Farmer tells of the horror in Hawke’s Bay

28 Mar 2023

Mark Warren (8838) is in a hurry. He has a crew of 4WD farming mates arriving soon from nearby Hunterville to help with emergency fencing repairs.

Originally from Christchurch, Mark has been farming in Hawke’s Bay since 1984, along with several other Old Boys in the region – some of whom had to deal with 400mm of rain in one night during the recent cyclone.

Mark and his family live at the 1300ha Waipari Station, east of Waipawa and right on the coast between Pourerere Beach and Mangakuri Beach.

Like so many of his neighbours, Mark’s property has been knee-deep in silt, and littered with fallen trees.

“The real damage was to the back of our place. It’s really munted and other parts of are a hell of a mess. Fortunately, we made sure we didn’t have any stock on low ground but there’s not much you can do to prevent some of the other damage. A few days afterwards, I found that a big dam had blown out and taken 300m of important fencing with it.

“We knew it was a significant flood when 110mm of rain fell overnight. The Mangakuri Creek was about two metres over the bridge, but luckily it has removable sides and is designed for floods to go over it.

“I did the normal jump in the ute to take a look at the damage. There were trees down over the road, and, if I’d tried to venture north, the water would have been over the roof of the ute.

“After a day looking around our place, I realised that trying to clear the slips was futile until they dried out a bit. Clearing the main track was like trying to shovel porridge with a fork. I decided that my time would be much spent helping with urgent clean-up work.”

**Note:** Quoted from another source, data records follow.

{"compound": "scandium monotelluride (ScTe)", "space_group": "No. 129", "system": "(1 1 0) facet, 8.4 Å thick layer", "method": "PBEsol", "surface energy [J m-2]": 0.5}
{"compound": "Nb4Mn6SiGe", "space_group": "P-3m1", "method": "r2SCAN", "Poisson's ratio from the Hill-averaged bulk and shear moduli": 0.213, "longitudinal wave speed c_L in a polycrystal [km/s]": 6.086, "speed of sound (shear waves, polycrystal) [km/s]": 3.676, "Θ_D (elastic) [K]": 504.9}
{"compound": "Ge23Se", "space_group": "No. 1", "system": "middle dopant–dopant configuration", "method": "HSE06", "computed energy gap between occupied and unoccupied states [eV]": 0.162}
{"compound": "uranium dodecaboride (UB12)", "space_group": "No. 225", "system": "(0 0 1) facet, 3.7 Å thick layer", "method": "PBEsol", "surface energy [J m-2]": 4.1}
{"compound": "Zn3Hg2Se3STe", "space_group": "No. 6", "method": "r2SCAN", "avg. distance from Se to its 4 NNs [Å]": 2.578, "avg. distance from S to its 4 NNs [Å]": 2.488}
{"compound": "Ru2Al3", "space_group": "I4/mmm", "system": "Mn substituting for Al (next to 6 Al and 8 Ru), 1 in 15", "method": "HSE06", "N(E) within ~0.4 eV of E_F [states/eV per atom]": 0.203, "spin polarisation near the Fermi level [%]": 0.20, "net magnetic moment of the simulation cell (spin only) [Bohr magnetons]": 3.366, "maximum local spin moment [Bohr magnetons]": 3.977}
{"compound": "In4Rh3", "space_group": "No. 166", "system": "neutral Rh vacancy (V_Rh) (14-fold site), 28 atoms/cell", "method": "HSE06", "N(E) within ~0.4 eV of E_F [states/eV per atom]": 0.391}
{"compound": "PdYMg2(0 0 1) surface", "space_group": "No. 63", "system": "16.5 Å thick layer", "method": "HSE06", "workfunction [eV]": 3.3}
{"compound": "Zr3MoN6", "space_group": "Cmc21", "method": "PBEsol", "enthalpy of formation [eV/atom]": -1.3}
{"compound": "NaGaBr4", "space_group": "Pnma", "system": "S substituting for Br (site 1 of 3), 1 in 16", "method": "LDA", "net magnetic moment of the simulation cell (spin only) [Bohr magnetons]": 1, "maximum local spin moment [Bohr magnetons]": 0.449}
{"compound": "Sn2GeCl8", "space_group": "P21/c", "method": "rVV10", "hole conductivity effective mass (directional harmonic mean) [m_e]": 1.384, "Voigt–Reuss–Hill shear modulus [GPa]": 7.50, "Hill-averaged Young's modulus [GPa]": 20.09, "highest Γ-point phonon frequency of the simulation cell [1/cm]": 272.2, "excess enthalpy over a mechanical mixture of P21/c Sn3Cl8 and P21/c Ge3Cl8 [meV atom⁻¹]": 24.00, "Poisson's ratio from the Hill-averaged bulk and shear moduli": 0.339}
{"compound": "NbRh", "space_group": "P4/mmm", "system": "Pd substituting for Rh, 6.25% Pd", "method": "r2SCAN", "N(E) within ~0.4 eV of E_F [states/eV per atom]": 0.800}
{"compound": "RuInI6", "space_group": "C2", "system": "sheet, 1 layer", "method": "N12-SX", "computed band gap E_g [eV]": 1.1}
{"compound": "Al2InNi3", "system": "(110)-oriented film, thickness: approx. 8 Å, indexing: ordered cell, substitution: Ga for outermost Al", "method": "r2SCAN", "N(E) within ~0.2 eV of E_F [states/eV per atom]": 0.500}
{"compound": "PdLa2BaO5", "space_group": "No. 127", "system": "In atom occupying a Pd lattice site (In_Pd), 1-in-4 replacement", "method": "SCAN+rVV10", "remark": "doubtful: it includes the strain energy of another functional's geometry", "substitution energy [eV]": 1.2}
{"compound": "zinc gallium sulfide (ZnGa2S4)", "space_group": "No. 111", "system": "P atom occupying a S lattice site (P_S), 1-in-16 replacement", "method": "HSE06", "substitution energy [eV]": 2.0}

Mark is not defeated by the chaos, and he’s been the first to lend a hand to the self-described Goop Troopers or driving an 80 tonne dumper to help repair a stop bank at Waipawa.

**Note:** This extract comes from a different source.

Computed values

| formula | case | method | remark | ΔBE(O 1s) relative to the O mean in the defect-free film [eV] |
|---|---|---|---|---|
| amorphous InGaZnO4 (cooled at 270 K/ps) | O atom (neighbours Ga at 1.84 Å (which has 4 O), Ga at 1.91 Å (5 O), Zn at 2.02 Å (5 O)), defect-free, quenched sample 5 | r2SCAN ΔSCF | not checked against measurements; a learned potential made the glass | -0.42 |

Mark says one of the saddest scenes he came across was a man on Pakowhai Road who lost everything, including his business.

“We carted about 100 tonnes of goop out of his drive one evening, then it rained again the next day and another river flowed through his place. Seeing people’s personal belongings in a big rubbish pile being crushed by a 30 tonne digger was very sad.”

At the same time, there have been positives.

“One Old Boy who is a Facebook friend sent a fuel voucher to help volunteers with the clean-up and I’ve had messages from others. We really appreciate it.

“It’s been a really tough time but there is a lot of camaraderie and new friendships being made.”

One of the highlights for Mark was being able to attend the recent Reunion weekend in Christchurch. When the bridges were closed, he’d even started hatching a plan to ask his topdressing pilot to pick him up from the farm and deliver him to Napier Airport. Luckily, he finally made it under his own steam when the cordon was opened one night.